A brief filed Tuesday with the U.S. Court of Appeals in Washington argues that the U.S. Environmental Protection Agency overstepped its legal authority and defied the will of Congress by regulating carbon dioxide emissions.

Led by Senate Majority Leader Mitch McConnell, R-Kentucky, House Energy and Commerce Committee Chairman Fred Upton R-St. Joseph, and House Speaker Paul Ryan, R-Wisconsin, those signing on include Republican presidential candidates and senators Ted Cruz of Texas, and Marco Rubio of Florida. Of the 34 senators and 171 House members listed, Sen. Joe Manchin of coal-dependent West Virginia is the lone Democrat.

Other Michigan congressmen signing the brief were Bill Huizenga, Mike Bishop, John Moolenaar, David Trott and Tim Walberg.

“If Congress desired to give EPA sweeping authority to transform the nation’s electricity sector, Congress would have provided for that unprecedented power in detailed legislation,” the brief says.

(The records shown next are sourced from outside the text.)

Estimates, from a fitted model

Columns: ML-estimated lattice parameter [Å]; ML-estimated Young's modulus [GPa]; ML-estimated room-temperature thermal conductivity [W/(m K)]; ML-estimated formation enthalpy [eV/at.]; ML-estimated θ_D [K]
Li3H7Ru (P4_2/mnm, #136) = 7.04 59 2.52 -0.35 498
Lu3Fe5O12 (Ia-3d) = 12.15 194 5.9 -2.55 490
NaTaN2 (R-3m) = 3.065 246 8.7 -1.08 457
Hf0.6Zr0.4Pt2 (Fd-3m, #227) = 6.79 222 10.3 -1.09 255
Fe0.75Co0.25Ge2 (I4/mcm) = 5.964 188 4.45 -0.09 415
Li3Ca3GaP4 (P6_3mc, #186) = 7.81 86 3.21 -1.04 434
Li2Ti3Cl8 (R3m, #160) = 6.89 37.2 1.43 -1.88 279
TlNi2O2 (I4/mmm, #139) = 3.680 70 14.1 -0.85 224
LuGaO3 (R-3c, #167) = 5.060 248 7.1 -3.09 475
La6FeP2 (P-62m, #189) = 9.88 66 1.14 -0.75 197
CsC (P-43n, #218) = 8.61 15.3 1.47 -0.02 123
Cu2MgSnTe4 (I-42m) = 6.213 47.7 2.39 -0.39 204
Ba3FeB3O9 (P6_3cm, #185) = 9.09 101 2.86 -2.90 388
Na2Mg2Ni3F12 (P2_13, #198) = 6.57 100 3.37 -2.90 494
BaHI0.92Br0.08 (P4/nmm) = 4.732 35.7 1.16 -1.49 178
Ba0.2Ca0.8MnSi (P4/nmm, #129) = 4.305 87 3.99 -0.45 348
La0.8188Ce0.0712Fe4Sb12.02 (Im-3, #204) = 9.48 141 1.81 -0.22 309
Tm1.3Mn0.7O3 (P6_3cm, #185) = 7.36 185 3.76 -3.33 419
LaCu1.175Ag0.075As2 (I4/mmm, #139) = 4.540 104 8.1 -0.85 287
HfCoSiAs (P4/nmm, #129) = 3.747 218 12.9 -0.76 398
Co2NCl (R-3m, #166) = 3.239 85 10.8 -0.34 292
Zn2ZrO4 (Fd-3m, #227) = 8.72 173 3.86 -2.65 484
Rb3AuS2 (P4_132, #213) = 8.70 19.5 0.88 -1.08 134
TlAlF6 (R-3, #148) = 5.200 65 3.52 -2.93 308
ScRu2Si2 (I4/mmm, #139) = 4.186 222 23.8 -0.85 414
Al2Co3O9Te (Pm-3m) = 5.386 224 4.52 -2.02 593
Rb2NaBiCl6 (Fm-3m) = 10.81 25.5 0.52 -1.73 180
LaCo2 (Fd-3m, #227) = 7.30 73 11.8 -0.11 214
Zr2Al4Ge5 (R3m) = 4.220 155 20.7 -0.45 388
Ho3FeAl24Cu8 (Pm-3m, #221) = 8.80 160 33.4 -0.30 461
SrRh2Si2 (I4/mmm, #139) = 4.111 172 32.9 -0.93 352
Zr0.94Ho0.06O1.91 (Fm-3m, #225) = 5.043 244 4.00 -3.82 565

The White House downplayed the lawmakers’ brief, describing it as part of “continual pushback from obstructionist Republicans in Congress who don’t even believe in the science of climate change.”

“We remain confident that we will prevail on the merits when the plan gets it full day in court,” said White House spokesman Frank Benenati.

About two dozen mostly GOP-led states, including Michigan, have sued to stop the Clean Power Plan, which aims to slow climate change by cutting power-plant emissions by one-third by 2030. The state of Michigan said last week it is no longer preparing to comply with the new emissions regulations for coal-fired power plants and will instead wait until courts resolve the issue.

The Supreme Court last month barred the Obama administration from implementing the plan until legal challenges are resolved.

The attorneys general of West Virginia and Texas are leading the legal fight, backed by 27 conservative states where some officials are openly dismissive of climate science and where many jobs rely on economic activity tied to fossil fuels.

Argument of the case before the U.S. Court of Appeals for the District of Columbia Circuit is set to begin June 2. Under the Clean Air Act, certain challenges to new EPA rules skip the federal district court and go directly to the appeals court. Further appeal to the Supreme Court is almost certain, pushing any final decision into at least 2017.

Implementation of new emissions rules is considered essential to the U.S. meeting carbon-reduction targets in a global climate agreement signed in Paris.